### Document section
[Start of Attachment]

A very clean solution, brute-force


  • 58
    S
    int strStr(char *haystack, char *needle) {
            if (!haystack || !needle) return -1;
            for (int i = 0; ; ++i) {
                for (int j = 0; ; ++j) {
                    if (needle[j] == 0) return i;
                    if (haystack[i + j] == 0) return -1;
                    if (haystack[i + j] != needle[j]) break;
                }
            }
        }

  • 0
    Z

    it is amazing


  • 0
    S

    It turns out that "if (!haystack || !needle) return -1;" is not needed


  • 0
    C
    This post is deleted!

  • 0
    C

    Why the following code will "Time Limit Exceeded"
    int strStr(char *haystack, char *needle) {
    if(needle[0]=='\0')
    return 0;
    int j=0;
    for(int i=0;haystack[i]!='\0';i++){
    j=0;
    while(haystack[i+j]==needle[j]){
    if(haystack[i+j]=='\0') return -1;
    if(needle[j]=='\0') return i;
    j++;
    }
    }
    return -1;
    }


  • 0
    A

    my answer use string.assign(string,start,length) seem to a waste of time,but easy to understand

    int strStr(string haystack, string needle) {
        int lengthHasy = haystack.size(),lengthNeed = needle.size();
        string partHays;
        for(int iIndex =0;iIndex <= lengthHasy - lengthNeed;iIndex++)
        {
            partHays.assign(haystack,iIndex,lengthNeed);
            if(partHays == needle)
            return iIndex;
        }
        return -1;
    }

  • 0
    Y
    This post is deleted!

  • -35

    My python code is prettly simple!

    class Solution(object):
    def strStr(self, haystack, needle):
        """
        :type haystack: str
        :type needle: str
        :rtype: int
        """
        index = haystack.find(needle)
        return index
    

  • 0

    no explanation ...

[End of Attachment]

### Exercise objective
Please answer these from the forum thread on strStr.
(a) Which line of code does one reply say "is not needed"?
(b) What does the poster who calls their answer "easy to understand" say it uses?
(c) What return type does the docstring in the Python code give?

### Data for review
[Start of Attachment]

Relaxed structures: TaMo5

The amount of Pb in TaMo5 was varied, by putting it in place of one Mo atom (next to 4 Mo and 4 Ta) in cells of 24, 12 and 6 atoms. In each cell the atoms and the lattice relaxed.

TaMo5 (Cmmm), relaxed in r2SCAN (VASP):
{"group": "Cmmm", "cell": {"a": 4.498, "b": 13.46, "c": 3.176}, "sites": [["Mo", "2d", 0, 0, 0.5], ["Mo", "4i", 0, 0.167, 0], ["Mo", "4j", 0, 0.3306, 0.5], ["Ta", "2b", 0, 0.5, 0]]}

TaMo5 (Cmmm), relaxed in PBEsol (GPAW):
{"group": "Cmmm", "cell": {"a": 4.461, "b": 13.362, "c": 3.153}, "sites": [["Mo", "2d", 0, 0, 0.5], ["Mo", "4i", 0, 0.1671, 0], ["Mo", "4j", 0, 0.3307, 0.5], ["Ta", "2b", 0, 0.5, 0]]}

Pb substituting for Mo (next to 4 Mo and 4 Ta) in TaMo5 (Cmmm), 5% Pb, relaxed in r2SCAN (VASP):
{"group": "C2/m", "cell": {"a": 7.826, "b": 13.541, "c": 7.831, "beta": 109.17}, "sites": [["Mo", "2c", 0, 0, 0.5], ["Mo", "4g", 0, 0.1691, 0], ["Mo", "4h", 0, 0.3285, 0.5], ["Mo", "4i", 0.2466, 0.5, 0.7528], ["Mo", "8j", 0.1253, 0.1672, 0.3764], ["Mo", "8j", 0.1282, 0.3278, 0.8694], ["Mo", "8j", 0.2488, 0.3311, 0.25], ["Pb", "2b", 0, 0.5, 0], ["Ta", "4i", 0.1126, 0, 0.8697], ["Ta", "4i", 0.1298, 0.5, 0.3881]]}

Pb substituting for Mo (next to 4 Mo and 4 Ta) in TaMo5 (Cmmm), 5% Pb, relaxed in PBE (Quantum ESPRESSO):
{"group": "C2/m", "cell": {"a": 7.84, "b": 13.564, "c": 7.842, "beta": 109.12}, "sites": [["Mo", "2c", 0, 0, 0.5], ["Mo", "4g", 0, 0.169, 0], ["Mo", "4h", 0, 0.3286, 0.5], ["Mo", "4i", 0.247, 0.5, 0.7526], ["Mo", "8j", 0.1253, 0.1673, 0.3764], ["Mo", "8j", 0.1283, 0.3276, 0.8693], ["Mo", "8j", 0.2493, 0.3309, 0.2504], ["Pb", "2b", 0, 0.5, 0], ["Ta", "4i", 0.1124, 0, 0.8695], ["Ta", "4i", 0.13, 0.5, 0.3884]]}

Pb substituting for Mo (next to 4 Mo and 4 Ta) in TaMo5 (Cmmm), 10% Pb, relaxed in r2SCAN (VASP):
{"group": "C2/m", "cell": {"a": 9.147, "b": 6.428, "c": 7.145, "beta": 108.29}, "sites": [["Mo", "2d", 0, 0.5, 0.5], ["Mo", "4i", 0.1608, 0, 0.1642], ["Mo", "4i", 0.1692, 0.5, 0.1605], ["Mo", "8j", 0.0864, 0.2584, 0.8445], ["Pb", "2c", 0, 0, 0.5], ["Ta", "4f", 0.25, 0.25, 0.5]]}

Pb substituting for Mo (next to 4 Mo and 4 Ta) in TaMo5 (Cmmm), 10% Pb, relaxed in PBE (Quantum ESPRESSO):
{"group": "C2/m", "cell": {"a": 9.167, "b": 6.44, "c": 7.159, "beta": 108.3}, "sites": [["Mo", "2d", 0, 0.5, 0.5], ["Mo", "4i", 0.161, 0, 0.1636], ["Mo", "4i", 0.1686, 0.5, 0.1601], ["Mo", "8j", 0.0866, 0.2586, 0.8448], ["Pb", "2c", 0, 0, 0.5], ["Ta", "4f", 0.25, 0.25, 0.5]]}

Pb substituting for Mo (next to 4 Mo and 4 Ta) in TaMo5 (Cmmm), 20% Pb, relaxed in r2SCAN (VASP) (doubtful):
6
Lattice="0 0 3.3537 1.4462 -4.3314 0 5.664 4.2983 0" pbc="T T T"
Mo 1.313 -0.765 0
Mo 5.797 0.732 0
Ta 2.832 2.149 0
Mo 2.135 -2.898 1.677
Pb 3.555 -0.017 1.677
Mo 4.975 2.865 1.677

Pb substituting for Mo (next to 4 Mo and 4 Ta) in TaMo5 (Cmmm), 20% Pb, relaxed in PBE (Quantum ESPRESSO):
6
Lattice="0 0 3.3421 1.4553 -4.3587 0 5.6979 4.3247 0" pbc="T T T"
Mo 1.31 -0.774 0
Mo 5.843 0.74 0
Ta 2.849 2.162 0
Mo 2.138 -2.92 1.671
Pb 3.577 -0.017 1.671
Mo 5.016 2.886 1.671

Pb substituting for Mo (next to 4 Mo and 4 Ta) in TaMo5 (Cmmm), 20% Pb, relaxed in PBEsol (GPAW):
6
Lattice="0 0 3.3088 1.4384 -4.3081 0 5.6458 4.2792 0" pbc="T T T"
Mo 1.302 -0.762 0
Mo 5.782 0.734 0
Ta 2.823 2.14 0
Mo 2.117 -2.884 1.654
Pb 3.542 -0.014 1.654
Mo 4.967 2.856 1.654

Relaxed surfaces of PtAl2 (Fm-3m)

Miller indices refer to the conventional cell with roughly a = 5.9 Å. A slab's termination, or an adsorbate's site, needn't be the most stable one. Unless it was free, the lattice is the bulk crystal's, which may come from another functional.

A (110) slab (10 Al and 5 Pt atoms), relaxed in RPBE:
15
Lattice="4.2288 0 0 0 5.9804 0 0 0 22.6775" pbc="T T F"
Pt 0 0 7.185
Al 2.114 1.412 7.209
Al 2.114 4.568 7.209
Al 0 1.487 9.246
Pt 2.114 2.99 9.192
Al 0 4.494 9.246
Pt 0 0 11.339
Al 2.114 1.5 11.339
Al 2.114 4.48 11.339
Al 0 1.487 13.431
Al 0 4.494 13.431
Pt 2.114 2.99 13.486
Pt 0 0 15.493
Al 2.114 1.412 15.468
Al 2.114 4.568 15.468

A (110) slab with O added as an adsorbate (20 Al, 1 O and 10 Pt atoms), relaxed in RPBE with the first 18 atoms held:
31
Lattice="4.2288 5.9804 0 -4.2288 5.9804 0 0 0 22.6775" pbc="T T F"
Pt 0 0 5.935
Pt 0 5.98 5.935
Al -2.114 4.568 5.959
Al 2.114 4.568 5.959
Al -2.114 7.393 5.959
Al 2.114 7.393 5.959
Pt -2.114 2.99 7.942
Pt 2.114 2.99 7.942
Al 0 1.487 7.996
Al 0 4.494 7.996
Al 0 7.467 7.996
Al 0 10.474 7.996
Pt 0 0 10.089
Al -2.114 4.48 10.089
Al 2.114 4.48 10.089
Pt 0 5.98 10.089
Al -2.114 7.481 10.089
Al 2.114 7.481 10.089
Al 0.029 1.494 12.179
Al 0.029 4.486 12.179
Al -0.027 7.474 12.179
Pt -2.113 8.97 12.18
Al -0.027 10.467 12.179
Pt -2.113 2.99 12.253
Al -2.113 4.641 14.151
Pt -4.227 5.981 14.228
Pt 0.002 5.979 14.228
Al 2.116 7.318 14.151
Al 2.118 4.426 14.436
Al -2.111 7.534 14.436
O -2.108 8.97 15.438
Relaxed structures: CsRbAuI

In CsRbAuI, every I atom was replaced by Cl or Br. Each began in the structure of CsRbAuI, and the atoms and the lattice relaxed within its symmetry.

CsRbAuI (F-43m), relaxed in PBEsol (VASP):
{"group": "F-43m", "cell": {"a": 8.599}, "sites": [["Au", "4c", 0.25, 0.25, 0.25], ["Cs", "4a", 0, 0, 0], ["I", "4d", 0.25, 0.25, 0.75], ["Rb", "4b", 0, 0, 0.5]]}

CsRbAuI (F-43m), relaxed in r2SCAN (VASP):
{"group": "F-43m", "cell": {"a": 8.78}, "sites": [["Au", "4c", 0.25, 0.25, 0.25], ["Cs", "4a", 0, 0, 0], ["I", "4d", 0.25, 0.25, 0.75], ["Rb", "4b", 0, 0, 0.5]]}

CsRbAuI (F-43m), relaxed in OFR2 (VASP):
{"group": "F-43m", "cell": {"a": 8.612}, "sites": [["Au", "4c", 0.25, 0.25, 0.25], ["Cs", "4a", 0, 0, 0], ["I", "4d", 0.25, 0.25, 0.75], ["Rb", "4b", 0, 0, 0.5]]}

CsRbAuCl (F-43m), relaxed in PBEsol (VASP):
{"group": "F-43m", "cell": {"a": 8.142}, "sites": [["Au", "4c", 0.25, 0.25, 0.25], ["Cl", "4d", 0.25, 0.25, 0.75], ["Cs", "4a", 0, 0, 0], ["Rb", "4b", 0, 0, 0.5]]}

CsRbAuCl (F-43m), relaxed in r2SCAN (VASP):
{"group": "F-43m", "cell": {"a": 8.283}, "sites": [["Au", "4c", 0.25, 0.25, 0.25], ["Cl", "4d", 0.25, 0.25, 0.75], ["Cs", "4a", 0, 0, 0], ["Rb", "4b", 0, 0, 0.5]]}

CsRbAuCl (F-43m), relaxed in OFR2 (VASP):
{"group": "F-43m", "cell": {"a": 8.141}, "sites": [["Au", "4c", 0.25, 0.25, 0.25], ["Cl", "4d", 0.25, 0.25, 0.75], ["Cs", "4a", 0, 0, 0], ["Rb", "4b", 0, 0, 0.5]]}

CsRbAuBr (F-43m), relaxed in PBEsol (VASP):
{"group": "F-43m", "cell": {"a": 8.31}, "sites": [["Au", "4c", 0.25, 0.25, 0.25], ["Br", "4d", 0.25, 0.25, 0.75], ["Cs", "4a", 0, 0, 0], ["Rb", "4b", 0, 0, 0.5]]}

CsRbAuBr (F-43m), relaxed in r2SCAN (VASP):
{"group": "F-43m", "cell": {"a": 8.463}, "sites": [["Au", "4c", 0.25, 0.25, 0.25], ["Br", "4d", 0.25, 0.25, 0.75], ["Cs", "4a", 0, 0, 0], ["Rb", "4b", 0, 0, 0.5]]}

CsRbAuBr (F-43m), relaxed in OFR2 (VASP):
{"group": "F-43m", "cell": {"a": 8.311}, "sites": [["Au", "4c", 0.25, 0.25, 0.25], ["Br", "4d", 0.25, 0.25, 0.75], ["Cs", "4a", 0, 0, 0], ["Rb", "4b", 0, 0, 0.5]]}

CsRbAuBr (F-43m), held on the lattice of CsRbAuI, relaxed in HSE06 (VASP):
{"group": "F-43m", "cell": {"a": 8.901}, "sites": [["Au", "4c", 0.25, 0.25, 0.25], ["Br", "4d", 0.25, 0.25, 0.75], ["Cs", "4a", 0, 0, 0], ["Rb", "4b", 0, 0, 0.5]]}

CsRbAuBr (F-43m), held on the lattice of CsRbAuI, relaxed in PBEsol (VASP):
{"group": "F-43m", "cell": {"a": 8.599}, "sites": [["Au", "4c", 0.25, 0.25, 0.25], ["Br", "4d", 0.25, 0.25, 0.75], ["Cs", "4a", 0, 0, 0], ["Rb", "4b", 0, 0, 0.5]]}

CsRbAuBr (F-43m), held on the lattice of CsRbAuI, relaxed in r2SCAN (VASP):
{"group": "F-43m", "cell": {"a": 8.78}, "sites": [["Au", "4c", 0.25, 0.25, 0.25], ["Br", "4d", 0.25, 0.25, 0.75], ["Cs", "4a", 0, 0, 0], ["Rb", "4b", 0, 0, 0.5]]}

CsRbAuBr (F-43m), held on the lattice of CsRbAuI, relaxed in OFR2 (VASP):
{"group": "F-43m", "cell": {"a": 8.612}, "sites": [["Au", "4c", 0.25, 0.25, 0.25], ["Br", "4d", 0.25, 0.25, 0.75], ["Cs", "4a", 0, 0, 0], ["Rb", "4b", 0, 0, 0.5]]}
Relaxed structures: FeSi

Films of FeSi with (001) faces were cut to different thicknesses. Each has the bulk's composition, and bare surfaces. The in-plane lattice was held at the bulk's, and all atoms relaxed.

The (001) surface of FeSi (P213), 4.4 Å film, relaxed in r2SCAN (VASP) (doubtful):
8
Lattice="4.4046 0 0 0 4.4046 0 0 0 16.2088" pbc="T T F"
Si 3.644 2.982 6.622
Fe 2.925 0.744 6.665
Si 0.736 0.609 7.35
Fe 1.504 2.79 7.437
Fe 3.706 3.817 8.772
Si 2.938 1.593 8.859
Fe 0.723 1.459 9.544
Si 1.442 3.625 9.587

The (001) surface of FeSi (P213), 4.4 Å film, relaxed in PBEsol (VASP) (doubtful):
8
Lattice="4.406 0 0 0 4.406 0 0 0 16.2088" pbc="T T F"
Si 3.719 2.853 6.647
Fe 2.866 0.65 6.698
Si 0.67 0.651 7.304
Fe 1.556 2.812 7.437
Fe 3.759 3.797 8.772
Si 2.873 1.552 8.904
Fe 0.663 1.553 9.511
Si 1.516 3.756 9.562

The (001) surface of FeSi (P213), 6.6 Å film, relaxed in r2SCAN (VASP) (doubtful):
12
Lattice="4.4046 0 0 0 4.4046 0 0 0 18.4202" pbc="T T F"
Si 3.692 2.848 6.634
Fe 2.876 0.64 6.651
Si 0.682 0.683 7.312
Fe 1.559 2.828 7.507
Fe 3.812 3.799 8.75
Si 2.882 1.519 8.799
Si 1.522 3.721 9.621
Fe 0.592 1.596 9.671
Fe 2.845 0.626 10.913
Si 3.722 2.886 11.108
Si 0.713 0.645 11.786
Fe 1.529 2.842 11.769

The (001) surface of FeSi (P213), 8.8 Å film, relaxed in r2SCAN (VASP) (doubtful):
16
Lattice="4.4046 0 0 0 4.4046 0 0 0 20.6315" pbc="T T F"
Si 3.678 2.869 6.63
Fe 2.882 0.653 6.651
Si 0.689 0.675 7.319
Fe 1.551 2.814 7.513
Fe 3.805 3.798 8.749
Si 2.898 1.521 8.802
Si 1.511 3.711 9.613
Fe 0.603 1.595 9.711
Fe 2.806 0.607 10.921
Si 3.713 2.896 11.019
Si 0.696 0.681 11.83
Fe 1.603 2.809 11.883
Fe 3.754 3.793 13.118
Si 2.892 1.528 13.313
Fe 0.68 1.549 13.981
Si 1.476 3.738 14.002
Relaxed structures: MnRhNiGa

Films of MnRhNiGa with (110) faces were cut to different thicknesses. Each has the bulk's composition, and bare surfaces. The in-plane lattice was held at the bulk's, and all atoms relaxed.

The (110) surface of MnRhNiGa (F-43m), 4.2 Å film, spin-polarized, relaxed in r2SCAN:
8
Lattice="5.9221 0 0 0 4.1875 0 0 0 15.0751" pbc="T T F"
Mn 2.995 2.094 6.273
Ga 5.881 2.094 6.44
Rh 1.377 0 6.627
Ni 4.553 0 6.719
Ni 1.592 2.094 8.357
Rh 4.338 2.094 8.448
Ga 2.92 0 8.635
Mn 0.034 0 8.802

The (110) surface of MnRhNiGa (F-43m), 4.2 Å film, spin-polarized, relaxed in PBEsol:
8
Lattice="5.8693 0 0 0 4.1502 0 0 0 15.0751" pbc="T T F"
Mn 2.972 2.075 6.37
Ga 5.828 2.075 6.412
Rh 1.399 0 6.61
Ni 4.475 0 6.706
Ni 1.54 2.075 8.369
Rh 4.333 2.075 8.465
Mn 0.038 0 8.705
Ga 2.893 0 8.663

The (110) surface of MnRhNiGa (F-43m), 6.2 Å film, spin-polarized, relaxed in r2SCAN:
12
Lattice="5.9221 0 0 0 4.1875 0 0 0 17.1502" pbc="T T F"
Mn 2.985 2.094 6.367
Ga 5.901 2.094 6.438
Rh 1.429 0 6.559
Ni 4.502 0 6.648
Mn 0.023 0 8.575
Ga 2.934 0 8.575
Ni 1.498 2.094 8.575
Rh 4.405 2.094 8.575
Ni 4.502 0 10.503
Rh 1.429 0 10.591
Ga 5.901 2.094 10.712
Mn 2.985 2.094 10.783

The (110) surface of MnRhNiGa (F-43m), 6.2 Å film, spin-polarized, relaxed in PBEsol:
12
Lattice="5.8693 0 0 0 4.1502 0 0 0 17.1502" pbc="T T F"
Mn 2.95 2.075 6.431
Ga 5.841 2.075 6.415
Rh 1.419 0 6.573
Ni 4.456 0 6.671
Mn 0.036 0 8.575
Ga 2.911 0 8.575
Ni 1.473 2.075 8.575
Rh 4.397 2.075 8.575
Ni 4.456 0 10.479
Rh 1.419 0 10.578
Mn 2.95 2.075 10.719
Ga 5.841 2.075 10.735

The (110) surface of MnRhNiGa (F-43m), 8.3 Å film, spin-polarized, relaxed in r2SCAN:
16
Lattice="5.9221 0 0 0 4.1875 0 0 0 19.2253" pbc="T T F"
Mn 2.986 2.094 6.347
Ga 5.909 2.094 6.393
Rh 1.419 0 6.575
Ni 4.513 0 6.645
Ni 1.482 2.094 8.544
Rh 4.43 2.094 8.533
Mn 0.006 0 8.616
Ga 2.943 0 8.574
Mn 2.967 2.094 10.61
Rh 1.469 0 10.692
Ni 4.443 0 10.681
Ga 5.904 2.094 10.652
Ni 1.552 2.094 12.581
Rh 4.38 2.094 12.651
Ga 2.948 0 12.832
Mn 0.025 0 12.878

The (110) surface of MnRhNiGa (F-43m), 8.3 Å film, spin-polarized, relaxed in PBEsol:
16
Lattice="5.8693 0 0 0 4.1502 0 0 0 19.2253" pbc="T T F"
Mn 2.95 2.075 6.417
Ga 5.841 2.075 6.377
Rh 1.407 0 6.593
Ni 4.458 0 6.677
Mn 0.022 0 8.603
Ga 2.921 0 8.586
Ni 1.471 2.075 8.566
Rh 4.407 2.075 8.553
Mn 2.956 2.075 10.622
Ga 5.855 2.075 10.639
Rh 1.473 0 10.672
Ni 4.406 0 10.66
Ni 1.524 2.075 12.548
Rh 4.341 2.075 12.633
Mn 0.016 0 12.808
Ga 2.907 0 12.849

[End of Attachment]

### Written response
(a) "if (!haystack || !needle) return -1;"
(b) string.assign(string,start,length)
(c) int